How many threads are physically running on an SM? At any given moment of time

Hi All,

Let’s assume that we have to build a histogram, like the 64-bin one in the SDK example. The manual states that in this case each thread has to build its own histogram to avoid the shared memory access collisions, what sounds reasonable. So the amount of shared memory needed is (number of bins) x (number of threads).
But let’s assume we have W active warps active on 1 SM. Of these W warps only one will be executed at any given moment of time while the others stay idle. Does it mean that the amount of shared memory can be decreased to (number of bins) x 32, or even (number of bins) x 16 since each warp is processed by halfs?
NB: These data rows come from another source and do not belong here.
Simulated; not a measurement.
{"formula": "Pd2Ag3", "space_group": "P2_1/m", "property": "relaxed structure and formation energy", "method": {"name": "r²SCAN", "program": "dft", "known_error": "On alloys and other crystals with few anions or none in our tests, it missed measured formation enthalpies by 0.05 eV per atom and volumes by 1.5% on average. Its competing phases and elements may have used any of our builds. Put on one zero, their energies agreed within 0.13 meV per atom in nine of ten, but about one magnetic run in fifty ended in another state."}, "notes": ["A learned potential took the relaxation's first steps, and DFT finished it. No distortion of lower symmetry was looked for, except any that an order of spins or orbitals brings, so the crystal may be unstable against one.", "The hull is built from a list of measured and predicted phases of these elements, in the same method. Most of those were relaxed by a learned potential and then loosely by DFT, which in a few left the potential's cell as it was.", "In our tests the cohesive energies of 22 transition metals missed by 0.4 eV per atom on average, and a compound carries its elements' errors in proportion.", "The states at the Fermi level are averaged over about 0.1 eV.", "A label such as Pd1 counts that element's sites, in the structure's order.", "The formation energy is relative to fcc Pd (ferromagnetic in r²SCAN, unlike the real metal; the moments lower that metal by about 10 meV per Pd atom) and fcc Ag."], "caution": "Some of these results are doubtful; see the notes after them.", "values": {"formation_energy_eV_per_atom": -0.004, "energy_above_hull_meV_per_atom": 72, "cohesive_energy_eV_per_atom": 3.37, "band_gap_eV": 0.0, "states_at_fermi_level_per_eV_per_atom": 0.4, "unenhanced_sommerfeld_coefficient_mJ_per_K2_per_mol_of_atoms": 0.93, "density_g_per_cm3": 10.76, "volume_Å3_per_atom": 16.55, "magnetic_order": "none", "dimensions_of_bonding": 3, "is_polar": false, "nearest_neighbours_Å": {"Pd–Ag": 2.69, "Pd–Pd": 2.7, "Ag–Ag": 2.75}, "neighbours": {"Pd1": "6 Ag at 2.69 to 2.91 Å and 5 Pd (1 at 2.70, 2 at 2.79 and 2 at 2.81 Å)", "Pd2": "5 Pd (1 at 2.70, 2 at 2.79 and 2 at 2.85 Å) and 6 Ag at 2.75 to 2.91 Å", "Ag1": "8 Ag at 2.79 to 3.07 Å and 5 Pd (2 at 2.85 and 3 at 2.91 Å)", "Ag2": "7 Ag at 2.75 to 2.96 Å and 4 Pd (1 at 2.75, 2 at 2.77 and 1 at 2.79 Å)", "Ag3": "3 Pd (1 at 2.69 and 2 at 2.82 Å) and 9 Ag at 2.75 to 3.07 Å [anticuboctahedron]"}, "lowest_mixture_of_other_formulas": [{"formula": "Pd4Ag5", "space_group": "C2/m", "share_of_atoms": 0.771, "formation_energy_eV_per_atom": -0.076, "structure_is_from": "Alexandria"}, {"formula": "PdAg3", "space_group": "P4/mmm", "share_of_atoms": 0.229, "formation_energy_eV_per_atom": -0.075, "structure_is_by_analogy": true}], "energy_above_that_mixture_meV_per_atom": 72}, "structure": {"cell": {"a": 7.009, "b": 2.789, "c": 9.107, "beta": 111.56}, "sites": [["Pd", "2e", 0.1043, 0.25, 0.1406], ["Pd", "2e", 0.31, 0.25, 0.4565], ["Ag", "2e", 0.0709, 0.25, 0.6583], ["Ag", "2e", 0.532, 0.25, 0.2622], ["Ag", "2e", 0.6909, 0.25, 0.0277]], "relaxed_in": "r²SCAN", "before_relaxation": {"source": "a calculated one from the Alexandria database", "space_group": "P2_1/m", "cell": {"a": 7.112, "b": 2.818, "c": 9.212, "beta": 111.91}, "sites": [["Pd", "2e", 0.1044, 0.25, 0.14], ["Pd", "2e", 0.3099, 0.25, 0.4556], ["Ag", "2e", 0.0708, 0.25, 0.6585], ["Ag", "2e", 0.5322, 0.25, 0.2627], ["Ag", "2e", 0.6911, 0.25, 0.028]]}}, "notes_on_the_results": {"notes": ["Another structure of this formula, one built by analogy with a form of Pd₂Cu₃, in space group P4/mmm, lies 33 meV per atom below the crystal. That structure has a formation energy of −0.037 eV per atom and 16.3 Å³ per atom, and is listed with 10 atoms in its primitive cell. On its own mesh of k-points, that structure's gap is zero in r²SCAN.", "No lower state came from starting with parallel spins."]}, "run_times": {"relaxation_and_ground_state": ["The learned potential PET-MAD, first guess at the structure, which DFT may not use (10 atoms): 19 s on 4 vCPUs (AMD EPYC).", "r²SCAN single point, 2 runs (10 atoms): 22 s (200 k-points, light settings) and 29 s (60 k-points, spin-polarised) on 4 vCPUs (Intel Xeon).", "r²SCAN single point, 3 runs (10 atoms): from 14 s (200 k-points, spin-polarised, light settings) to 32 s (540 k-points) on 16 vCPUs (Intel Xeon), summing to 61 s.", "r²SCAN relaxation (10 atoms, 216 k-points, 6 steps): 13 s on 16 vCPUs (Intel Xeon).", "r²SCAN single point with band energies (10 atoms, 280 k-points, bands at 360 k-points): 22 s on 16 vCPUs (Intel Xeon).", "Together these used 30 vCPU-minutes."]}}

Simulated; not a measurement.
{"material": "amorphous Sn₃₆Zr₂₆Mg₂₀Ga₁₈ oxide", "nominal_atomic_percent": {"Ga": 6.64, "Mg": 7.38, "O": 63.1, "Sn": 13.28, "Zr": 9.59}, "how_its_cells_were_made": "The learned potential PET-MAD-S 1.6 cooled 6 melts of about 99 atoms (starting temperature 3700 to 4300 K) at 81 to 94 K/ps, with its pressure corrected to DFT's, to 45% of their starting temperature, and then to 300 K in a few ps. VASP, in r²SCAN+rVV10 without spin, then relaxed each glass's atoms and volume at 0 K. Springs kept the hot anions from pairing. So fast a quench leaves more disorder than a real glass has, and the composition may really crystallise or unmix.", "cell": "Number 3 of 6. One cell's values scatter about the glass's.", "atoms_in_the_cell": {"Ga": 8, "Mg": 7, "O": 63, "Sn": 13, "Zr": 9}, "structure": {"method": "A learned potential's quench, last relaxed in r²SCAN+rVV10 by our DFT code.", "cubic_cell_side_angstrom": 10.848, "positions_angstrom": {"Ga": [[10.18, 6.96, 7.72], [9.76, 7.04, 1.81], [2.0, 8.7, 6.35], [4.06, 6.94, 10.66], [4.51, 3.06, 7.84], [0.99, 0.48, 8.16], [9.94, 2.21, 3.43], [9.17, 4.16, 0.87]], "Mg": [[7.07, 2.51, 5.37], [3.74, 0.48, 6.41], [9.55, 4.54, 5.69], [3.52, 9.48, 8.99], [7.61, 4.46, 3.48], [9.91, 0.55, 6.26], [1.99, 9.32, 1.0]], "O": [[2.31, 1.75, 1.46], [5.36, 7.08, 5.25], [9.59, 6.49, 5.96], [4.83, 2.65, 1.61], [2.35, 7.56, 0.27], [7.69, 4.88, 10.64], [7.81, 10.56, 0.81], [1.11, 9.35, 4.81], [8.73, 6.86, 8.78], [7.51, 9.89, 8.96], [8.81, 3.2, 4.43], [4.1, 4.82, 6.91], [3.71, 9.25, 5.34], [3.06, 2.22, 7.02], [5.85, 5.01, 2.86], [2.13, 4.97, 1.69], [10.02, 0.05, 8.32], [5.11, 7.62, 1.61], [6.21, 4.27, 8.11], [1.12, 3.88, 10.27], [6.14, 7.18, 7.73], [0.48, 4.21, 4.72], [3.18, 9.5, 2.66], [8.9, 0.66, 3.04], [0.75, 10.32, 2.16], [5.36, 0.25, 0.84], [10.36, 5.68, 0.64], [0.62, 5.97, 8.66], [8.35, 5.85, 2.27], [9.34, 4.0, 7.63], [4.87, 10.23, 7.77], [1.54, 4.22, 7.05], [3.03, 1.1, 4.7], [5.61, 1.93, 6.7], [9.26, 9.72, 5.5], [8.97, 8.73, 3.23], [9.45, 2.91, 10.11], [2.87, 10.45, 10.49], [6.23, 9.39, 3.09], [0.49, 1.4, 4.33], [8.03, 0.97, 6.07], [0.25, 8.37, 7.02], [7.4, 7.72, 0.39], [3.3, 7.87, 7.64], [7.79, 3.14, 1.81], [5.16, 8.39, 9.97], [7.12, 4.53, 5.43], [10.46, 3.11, 1.89], [3.0, 3.93, 4.02], [0.11, 6.89, 3.28], [3.45, 6.47, 3.29], [1.9, 6.71, 5.67], [0.39, 1.88, 6.93], [6.48, 1.28, 3.89], [7.48, 1.74, 8.9], [2.25, 10.28, 7.47], [10.23, 0.62, 0.37], [4.83, 5.36, 0.45], [6.57, 9.68, 5.99], [4.57, 2.25, 9.49], [10.2, 8.48, 0.75], [1.22, 1.72, 9.43], [3.1, 5.76, 9.46]], "Sn": [[2.48, 5.94, 7.53], [1.91, 10.78, 3.65], [7.22, 7.94, 9.23], [5.9, 5.55, 6.51], [6.59, 5.96, 1.21], [9.67, 10.06, 1.81], [4.01, 4.44, 2.28], [1.39, 5.78, 10.75], [0.68, 2.19, 0.48], [7.89, 3.76, 8.99], [6.14, 9.27, 1.03], [5.05, 8.52, 6.63], [3.78, 1.33, 0.16]], "Zr": [[6.59, 1.6, 1.99], [4.39, 8.15, 3.55], [8.82, 0.51, 9.81], [6.66, 0.41, 7.46], [1.63, 5.62, 3.86], [1.89, 2.76, 5.41], [10.28, 8.12, 4.92], [0.35, 3.45, 8.4], [7.66, 10.28, 4.37]]}}, "density": {"method": "The volume that VASP's r²SCAN+rVV10 gave after the learned potential's quench.", "known_error": "It was 4% from the measured density (root mean square) in 45 oxide glasses and dense films.", "g_per_cm3": 5.33}, "thermal_conductivity": {"method": "Calculated by the harmonic theory of Allen and Feldman, in r²SCAN+rVV10 without spin, by our plane-wave PAW DFT code. That relaxed the cell's atoms again at its volume, to 0.003 eV/Å, and found its force constants by perturbation theory, at 500 eV and Γ. They were interpolated to 4×4×4 wavevectors, with the long-ranged forces of the Born charges. A mode's diffusivity sums its couplings to the others by the heat flux, and we gave that sum's delta function a Gaussian's standard deviation of 1.1 meV, which is four spacings of the lower half of the modes. The modes have Bose–Einstein statistics, and the structure is frozen at every temperature. Anharmonicity, the long free paths of sound waves, any electrons' heat and a film's interfaces are left out.", "known_error": "It usually reads low, and it failed its check on films. For about 55 bulk oxide glasses at room temperature, it gave a median 0.8 of the measured value, and 0.65 to 1.1 for eight in ten. About a quarter of those were measured as diffusivities, which we multiplied by our own heat capacities. For 19 oxide and nitride films the median was 0.8 too, but that range was 0.5 to 1.6, and it predicted the changes between one laboratory's films no better than assuming none. In–Zn and In–Ga–Zn oxides read 0.45 to 0.75, and no oxide of Hf or Zr could be checked. Other temperatures are nearly unchecked, and the cold values can be much lower still, as Si₃N₄'s was at 100 K.", "at_300_k_w_per_m_k": 0.885, "along_x_y_and_z_at_300_k_w_per_m_k": [0.906, 0.895, 0.856], "by_temperature_w_per_m_k": {"100 K": 0.458, "150 K": 0.628, "200 K": 0.746, "250 K": 0.828, "300 K": 0.885, "400 K": 0.956, "500 K": 0.995, "600 K": 1.02}}, "dielectric_response": {"method": "Perturbation theory in r²SCAN+rVV10 by our DFT code, on a shifted 2×2×2 mesh, with the ions' part from the harmonic modes at Γ. One soft mode can dominate that part in a cell.", "known_error": "These weren't themselves checked against measurements. In 356 oxide cells both constants were a median 2% above those of a method in VASP, whose static constant erred by about 25% against measured oxides. That one was 1.6 to 1.8 times too high for five of nine films with much La or Zr, and only 0.4 to 0.6 of the four highest measured constants, those of Nb₂O₅, SrTa₂O₆, LaLuO₃ and a bismuth borate.", "electronic_dielectric_constant": 3.88, "static_dielectric_constant": 16.0, "mean_born_charges_e": {"Ga": 3.07, "Mg": 2.13, "O": -2.13, "Sn": 4.01, "Zr": 4.74}}, "run_times": ["r²SCAN+rVV10 relaxation, perturbation theory with a field and Allen–Feldman sums in our DFT code (100 atoms): 575 s on 16 vCPUs (AMD EPYC)."]}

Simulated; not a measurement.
{"formula": "CsAu(SeO4)2", "space_group": "C2/m", "property": "refractive index and optical absorption", "method": {"name": "r²SCAN by independent particles, moved to HSE06's gap, without excitons, local fields, phonons or spin–orbit coupling", "program": "dft", "known_error": "In our tests on 54 crystals with direct gaps over 1.2 eV, it missed the refractive index measured below the gap by 3% on average, while Abbe numbers were about a quarter too high, and absorption near the edge was often only half the measured."}, "notes": ["Local fields, which are strong in a molecule or a molecular ion, would lower the index most along its bonds, and can halve the birefringence. If p, d or f levels of Au form a band edge, spin–orbit coupling mixes them, which can brighten a weak or forbidden transition, though not one that parity forbids, and can shrink the spread between polarisations.", "If this gap lies between the filled and the empty d levels of Au, excitations within that shell can absorb light far below it.", "The onsets share the error of HSE06's gap. In our one test on a compound with trivalent Cu, Ag or Au, the mixed-valent AgO, HSE06's gap was a few tenths of an eV narrower than the measured one, though it often overstates other metals' gaps between d levels.", "Coordinates of k are in the reciprocal axes of the conventional cell.", "The remaining notes are on the crystal's structure and ground state.", "In our tests on compounds of Rh, Ir, Pd, Pt or Au with oxygen or a halogen, the gap in r²SCAN was typically 30 to 50% narrower than HSE06's, which may itself be too wide."], "caution": "Some of these results are doubtful; see the notes after them.", "values": {"refractive_index_at_long_wavelengths": 1.84, "electronic_permittivity": 3.38, "refractive_index_at_589_nm": 1.89, "refractive_index_at_589_nm_by_polarisation": {"at 31° from c": 1.72, "along b": 1.95, "at 56° from a": 1.98}, "birefringence_at_long_wavelengths": 0.219, "birefringence_at_589_nm": 0.26, "abbe_number": 21, "onset_of_direct_absorption_at_1_per_μm_eV": 3.74, "onset_above_band_gap_eV": 0.55, "onset_of_direct_absorption_at_10_per_μm_eV": 3.8, "direct_absorption_at_589_nm_per_μm": 0, "efficiency_of_an_ideal_solar_cell_0.5_μm_thick_by_direct_absorption_percent": 0.5}, "structure": {"cell": {"a": 10.831, "b": 5.298, "c": 7.909, "beta": 115.32}, "sites": [["Cs", "2a", 0, 0, 0], ["Au", "2d", 0, 0.5, 0.5], ["Se", "4i", 0.1949, 0, 0.6446], ["O", "4i", 0.1758, 0, 0.4314], ["O", "4i", 0.3467, 0, 0.8111], ["O", "8j", 0.1124, 0.2482, 0.6918]], "relaxed_in": "r²SCAN", "starting_structure": "a calculated one, made by putting other elements into a structure from the Materials Project or the Crystallography Open Database and relaxing it with the learned potential PET-OMat"}, "ground_state": {"method": "r²SCAN", "program": "dft", "energy_above_hull_meV_per_atom": 0, "magnetic_order": "none"}, "notes_on_the_results": {"notes": ["Every transition is moved up by 1.31 eV, which makes the least direct gap 3.20 eV, as in HSE06. That is also its band gap, to within 0.02 eV.", "The transition across r²SCAN's least direct gap, at a point near k = (0, 0.49, 0.5), is forbidden or nearly so: its Kane energy 2|p|²/m is under 0.01 eV. The first transition at that point whose mean Kane energy is 1 eV or more lies 2.55 eV higher.", "Direct absorption that is under 1 per μm, but can still matter in a thick piece, begins at the least direct gap of 3.20 eV.", "Some polarisation reaches 1 per μm at 3.73 eV, and at 4.82 eV all of them do, a spread of 1.09 eV. The first polarisation lies at 49° from a and the last at 13° from c, 80° apart.", "Up to 10 eV, the mean ε₂, smoothed by 0.1 eV, has 5 peaks, of which the lowest in energy and the most prominent are 1.6 at 4.8 eV, 3.2 at 5.9 eV, 2.2 at 7.2 eV and 3.1 at 9.5 eV.", "Sunlight (AM1.5G) offers 1.1 mA/cm² above the band gap of 3.19 eV, of which a film 500 nm thick on a mirror, with no reflection at its front, absorbs 0.2. With only the radiative loss of a perfect absorber with that gap, a film's efficiency would be 0.5%.", "Spin–orbit coupling, which is left out, widens the least direct gap by 0.08 eV, and may move the onsets by as much.", "In hindsight, the test on AgO probably shows no error of HSE06's."]}, "run_times": {"this_property": ["HSE06 single point with band energies (12 atoms, 60 k-points, bands at 6 k-points): 21 s on 16 vCPUs (AMD EPYC).", "r²SCAN single point with independent-particle optics (12 atoms, 100 k-points, 96 bands, k·p interpolation between the k-points): 59 s on 4 vCPUs (Intel Xeon).", "r²SCAN single point with independent-particle optics (12 atoms, 100 k-points, 1 k-point for the optics, 19 empty bands): 20 s on 4 vCPUs (Intel Xeon).", "Together these used 11 vCPU-minutes."]}}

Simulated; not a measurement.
{"material": "amorphous Ta₆₁Ge₃₉ oxide", "nominal_atomic_percent": {"Ge": 11.8, "O": 69.74, "Ta": 18.46}, "how_its_cells_were_made": "The learned potential PET-MAD-S 1.6 cooled 6 melts of about 98 atoms (starting temperature 4000 to 4300 K) at 89 to 95 K/ps, with its pressure corrected to DFT's, to 45% of their starting temperature, and then to 300 K in a few ps. VASP, in r²SCAN+rVV10 without spin, then relaxed each glass's atoms and volume at 0 K. Springs kept the hot anions from pairing. So fast a quench leaves more disorder than a real glass has, and the composition may really crystallise or unmix.", "cell": "Number 4 of 6. One cell's values scatter about the glass's.", "atoms_in_the_cell": {"Ge": 11, "O": 67, "Ta": 18}, "structure": {"method": "A learned potential's quench, last relaxed in r²SCAN+rVV10 by our DFT code.", "cubic_cell_side_angstrom": 11.202, "positions_angstrom": {"Ge": [[2.8, 6.9, 4.57], [8.61, 1.77, 4.59], [4.79, 7.42, 6.97], [0.89, 2.47, 9.94], [7.34, 10.42, 3.32], [8.51, 8.59, 8.57], [9.25, 4.36, 5.73], [2.3, 5.4, 11.01], [10.45, 5.59, 0.9], [5.47, 9.82, 5.46], [0.9, 8.14, 10.72]], "O": [[2.42, 7.19, 10.45], [4.14, 5.55, 10.83], [8.44, 1.35, 9.53], [7.16, 9.8, 4.97], [4.22, 0.68, 9.05], [0.5, 6.26, 11.08], [8.77, 9.74, 2.63], [1.65, 3.59, 3.52], [0.42, 8.44, 9.07], [10.98, 8.65, 0.78], [4.7, 8.7, 4.34], [10.43, 3.33, 6.55], [1.22, 6.13, 4.61], [8.93, 1.13, 6.25], [10.27, 0.01, 7.97], [7.5, 9.94, 8.05], [6.21, 7.9, 10.7], [6.67, 5.06, 9.86], [9.41, 6.12, 5.54], [8.02, 3.38, 4.88], [2.4, 8.33, 3.57], [2.39, 5.12, 1.53], [1.73, 9.81, 10.96], [10.77, 8.35, 4.27], [4.83, 6.81, 8.61], [0.78, 2.06, 8.24], [10.53, 0.04, 0.5], [3.88, 9.2, 9.68], [3.84, 5.69, 3.82], [0.48, 10.4, 2.84], [6.27, 6.59, 6.49], [10.36, 4.38, 4.07], [1.79, 10.61, 8.07], [8.27, 4.6, 7.28], [3.74, 2.2, 6.89], [0.07, 10.81, 5.79], [9.11, 5.4, 11.05], [4.62, 3.53, 1.58], [9.5, 2.22, 2.01], [5.59, 4.03, 7.63], [3.32, 6.9, 6.23], [8.09, 11.19, 0.59], [6.59, 1.36, 7.59], [5.04, 9.15, 7.01], [4.95, 0.27, 5.43], [2.57, 10.83, 4.61], [1.84, 3.96, 10.08], [1.22, 8.64, 6.23], [9.11, 9.32, 10.03], [1.08, 1.67, 1.93], [7.49, 0.95, 3.58], [10.38, 1.72, 4.36], [10.5, 2.51, 10.63], [1.83, 1.06, 10.6], [3.9, 2.52, 3.96], [8.37, 7.87, 0.88], [5.8, 10.18, 2.46], [3.0, 10.66, 1.86], [7.35, 2.83, 0.39], [5.01, 2.95, 9.97], [4.17, 8.1, 1.19], [9.69, 8.57, 7.29], [11.15, 4.13, 1.45], [10.14, 6.48, 2.36], [6.56, 5.54, 1.11], [1.5, 1.77, 5.66], [7.89, 7.01, 8.94]], "Ta": [[3.31, 4.14, 2.87], [6.79, 5.42, 7.93], [11.11, 2.97, 2.94], [8.27, 0.45, 7.98], [0.15, 9.49, 7.5], [10.64, 6.51, 4.16], [7.55, 6.53, 11.09], [9.26, 9.6, 0.75], [3.34, 1.33, 5.23], [1.12, 11.17, 1.25], [11.11, 1.57, 6.62], [5.83, 3.93, 0.18], [2.81, 10.78, 9.55], [1.0, 9.71, 4.53], [5.08, 2.24, 8.2], [4.44, 7.53, 10.41], [8.95, 1.65, 0.29], [4.09, 9.32, 2.55]]}}, "density": {"method": "The volume that VASP's r²SCAN+rVV10 gave after the learned potential's quench.", "known_error": "It was 4% from the measured density (root mean square) in 45 oxide glasses and dense films.", "g_per_cm3": 6.06}, "thermal_conductivity": {"method": "Calculated by the harmonic theory of Allen and Feldman, in r²SCAN+rVV10 without spin, by our plane-wave PAW DFT code. That relaxed the cell's atoms again at its volume, to 0.003 eV/Å, and found its force constants by perturbation theory, at 500 eV and Γ. They were interpolated to 4×4×4 wavevectors, with the long-ranged forces of the Born charges. A mode's diffusivity sums its couplings to the others by the heat flux, and we gave that sum's delta function a Gaussian's standard deviation of 1.2 meV, which is four spacings of the lower half of the modes. The modes have Bose–Einstein statistics, and the structure is frozen at every temperature. Anharmonicity, the long free paths of sound waves, any electrons' heat and a film's interfaces are left out.", "known_error": "It usually reads low, and it failed its check on films. For about 55 bulk oxide glasses at room temperature, it gave a median 0.8 of the measured value, and 0.65 to 1.1 for eight in ten. About a quarter of those were measured as diffusivities, which we multiplied by our own heat capacities. For 19 oxide and nitride films the median was 0.8 too, but that range was 0.5 to 1.6, and it predicted the changes between one laboratory's films no better than assuming none. In–Zn and In–Ga–Zn oxides read 0.45 to 0.75, and no oxide of Hf or Zr could be checked. Other temperatures are nearly unchecked, and the cold values can be much lower still, as Si₃N₄'s was at 100 K.", "at_300_k_w_per_m_k": 0.615, "along_x_y_and_z_at_300_k_w_per_m_k": [0.595, 0.65, 0.599], "by_temperature_w_per_m_k": {"100 K": 0.336, "150 K": 0.444, "200 K": 0.519, "250 K": 0.573, "300 K": 0.615, "400 K": 0.67, "500 K": 0.703, "600 K": 0.724}}, "dielectric_response": {"method": "Perturbation theory in r²SCAN+rVV10 by our DFT code, on a shifted 2×2×2 mesh, with the ions' part from the harmonic modes at Γ. One soft mode can dominate that part in a cell.", "known_error": "These weren't themselves checked against measurements. In 356 oxide cells both constants were a median 2% above those of a method in VASP, whose static constant erred by about 25% against measured oxides. That one was 1.6 to 1.8 times too high for five of nine films with much La or Zr, and only 0.4 to 0.6 of the four highest measured constants, those of Nb₂O₅, SrTa₂O₆, LaLuO₃ and a bismuth borate.", "electronic_dielectric_constant": 3.66, "static_dielectric_constant": 13.8, "mean_born_charges_e": {"Ge": 3.85, "O": -2.26, "Ta": 6.07}}, "run_times": ["r²SCAN+rVV10 relaxation, perturbation theory with a field and Allen–Feldman sums in our DFT code (96 atoms): 519 s on 16 vCPUs (AMD EPYC)."]}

Let’s forget about the bank conflicts by now…

Just to clarify the things…
the only goal is to avoid shared memory collisions (when different threads write to the same address at one moment of time).

the number of bins is potentially much larger than the number of warps, that’s why I can’t afford each thread build its own histogram because of lack of shared memory. (more bins decrease the collision probability, but it is still not zero)

I have to operate with floats (each bin accumulates floats, not integers)

I appreciate your suggestions

Indeed, there should be only one warp per block physically running at any moment.
However, there’s no way to prevent time slicing from happening between ld.shared and st.shared. Seems time slicing always happen after each instruction.

Yep, I see that

asadafaq is correct about time-slicing being possible between smem read and write. While time-slicing isn’t guaranteed to happen after each instruction, it can and does happen.